Cousins has these days established himself as a documentarian of cinema, covering subjects as integral as the act of looking itself (The Story Of Looking, 2021) and key directors such as Orson Welles (The Eyes Of Orson Welles, 2018). He’s very knowledgeable on cinema and numerous other subjects, and the effect is rather like spending a pleasant evening chatting in the pub with a friend possessing these skillsets (albeit a pub equipped with the ability to unobtrusively show film clips as and when needed). He’s also very much his own man, a superb communicator with his own unique way of looking at things, so you’d expect a film about as well known a director as Hitch to be not only well-informed about its subject but also to offer some unique insight or perspective that mark the production out as coming out of Mark Cousins’ head.

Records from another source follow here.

DFT results

AsB₅N₄ (space group I4̄, #82) / PET-OMAD-S (machine-learned potential) / arithmetic mean of the Voigt and Reuss shear moduli 264.5 GPa / E_Hill 609.5 GPa / C11 596.2 GPa / C12 133.3 GPa / C13 145.0 GPa / C33 589.4 GPa
MoPt2-type Pt₂V, (010) in-plane biaxial strain of -1.5% / SG4 (remark: without LO-TO splitting) / highest Γ-point phonon frequency 240 cm-1
SSeSnSr (space group Pmm2, #25) / GGA-PBEsol / bulk modulus B_0 44 GPa
LaPdSn (space group P63/mmc) / PET-MAD-S 1.6 (machine-learned potential) (remark: doubtful: it relaxed to a cell whose proportions differ from the given one's by over 8%) / softest optical mode frequency at q = 0 (negative if unstable) -52.11 cm-1
cubic CdO2 (space group Pa-3), -3.6% biaxial strain in the (110) plane / GGA-PBEsol / volume 12 Å³/atom
Hf₃Ti₂In intermetallic (space group Cmmm, #65) / optPBE-vdW / volume 21 Å³/atom
tantalum titanium germanide TaTi₃Ge₂ (space group I4mm, #107) / optB88-vdW / N(E) within ~0.2 eV of E_F 0.772 states/eV per atom
CsKNaLuF6 (space group I-4) / SG4 / volume 17 Å³/atom
GePdTe (space group Pmn2₁, #31) / WC / volume 21 Å³/atom
As₄SiSnZn₂ (space group I4̄2m, #121), under 1.5 GPa / HSE / change in cell volume -2.063 %
magnesium zinc telluride Mg₂Zn₃Te₅ (space group I4̄m2, #119), uniaxially strained by -0.75% along [110] / GGA-PBEsol (remark: without LO-TO splitting) / highest Γ-point phonon frequency 301 cm-1
Ag₂BInO₄ (space group I4̄, #82) / HSE / calculated minimum direct band gap 1.783 eV
lanthanum yttrium copper oxide LaY₂Cu₃O₆ (space group C2/m, #12) / r²SCAN / E_f -2.6 eV atom⁻¹
CsBrF (space group I4/mmm) / HSE / calculated energy gap 4.0 eV
HgTe (space group P3221), +3.6% shear strain between [11-20] and [0001] / optB88-vdW (remark: without LO-TO splitting) / highest Γ-point phonon frequency 160 cm-1; vs lab value: HgTe (zinc blende, F-43m): highest zone-centre phonon 116 cm⁻¹ (film, 1.5 K, resonant Raman scattering)
Ge₂SiSn (space group P3m1, #156) / PET-OMat-S (machine-learned potential) / volume 26 Å³/atom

On the first count, he manages to include clips from most if not all of Hitch’s feature films provided you don’t include the wartime propaganda shorts and the one that’s been lost for as long as anyone can remember (his second film, The Mountain Eagle, 1926). On one viewing, I think I spotted everything except Rich And Strange (1932) and I’m guessing my attention must have momentarily wandered when it came up because I can’t believe that isn’t in there. Certainly some of the early, arguably quite unremarkable, workaday films which he made (the collaborative studio promo Elstree Calling, 1930; the Johan Strauss biopic Waltzes From Vienna, 1932) are among the clips. And to his great credit, Cousins (or Hitch) doesn’t necessarily go for clips from the well known films over the less familiar ones, nor does he go for the clips that everyone knows. So Psycho (1960) is primarily represented by the scene with Janet Leigh and the used car salesman while Blackmail (1930) delivers the beautifully designed and highly memorable shot moving up the side of a stairwell. And there are a lot of clips from the less famous of the early British films.
On the second count, like everyone else connected with the movie business, Cousins has his own pet theories about Hitch, dividing the films into six categories and constructing his documentary around them: escape, desire, loneliness, time, fulfilment and height. He then proceeds to put the films into one or more categories. If you don’t know the films at all, it’s a great introduction (although there are many others documentaries out there that provide equally good entry points into his work, for instance 78/52, Alexandre O. Philippe, 2017, not to mention a plethora of books about the director and / or his films). And if you do know the films, and have watched archive footage of Hitch talking, it’s like spending two hours in the company of an old friend. Even though this Hitch who verbally speaks to us is not the real thing but a fabrication.
Cousins’ Hitchcock / McGowan construct purports to be mostly telling the truth, but admits to the occasional lie. Weirdly, this reminded me of a feature by not Hitchcock but Welles, the documentary F For Fake (1973), in which the director, appearing as himself, promises to tell the truth for the first hour then spends the final reel lying his head off. Cousins doesn’t do exactly that here, but it wouldn’t surprise me if this trick from Welles’ documentary was a major inspiration when Cousins put the current film together.
Given Hitch made over 50 movies and Cousins tackles them in two hours, there are inevitable omissions – it would have been quite something to have had Hitch’s jocular take on feminism and #metoo given his notorious, Svengali-like fixation on and obsession with one or two actresses (Vera Miles, Tippi Hedren) and there’s little of his work shown shown outside the feature films, which is odd considering that his opening introductions on the the Alfred Hitchcock Presents TV show (1955) bought him far broader fame than his movies did and provided the templates for the hilarious trailers for Psycho and The Birds (1963).
No complaints from me, though, because this journey through numerous Hitchcock film clips proves thoroughly entertaining for newcomer and Hitchcock buff alike.
My Name Is Alfred Hitchcock is out in cinemas in the UK on Friday, July 21st.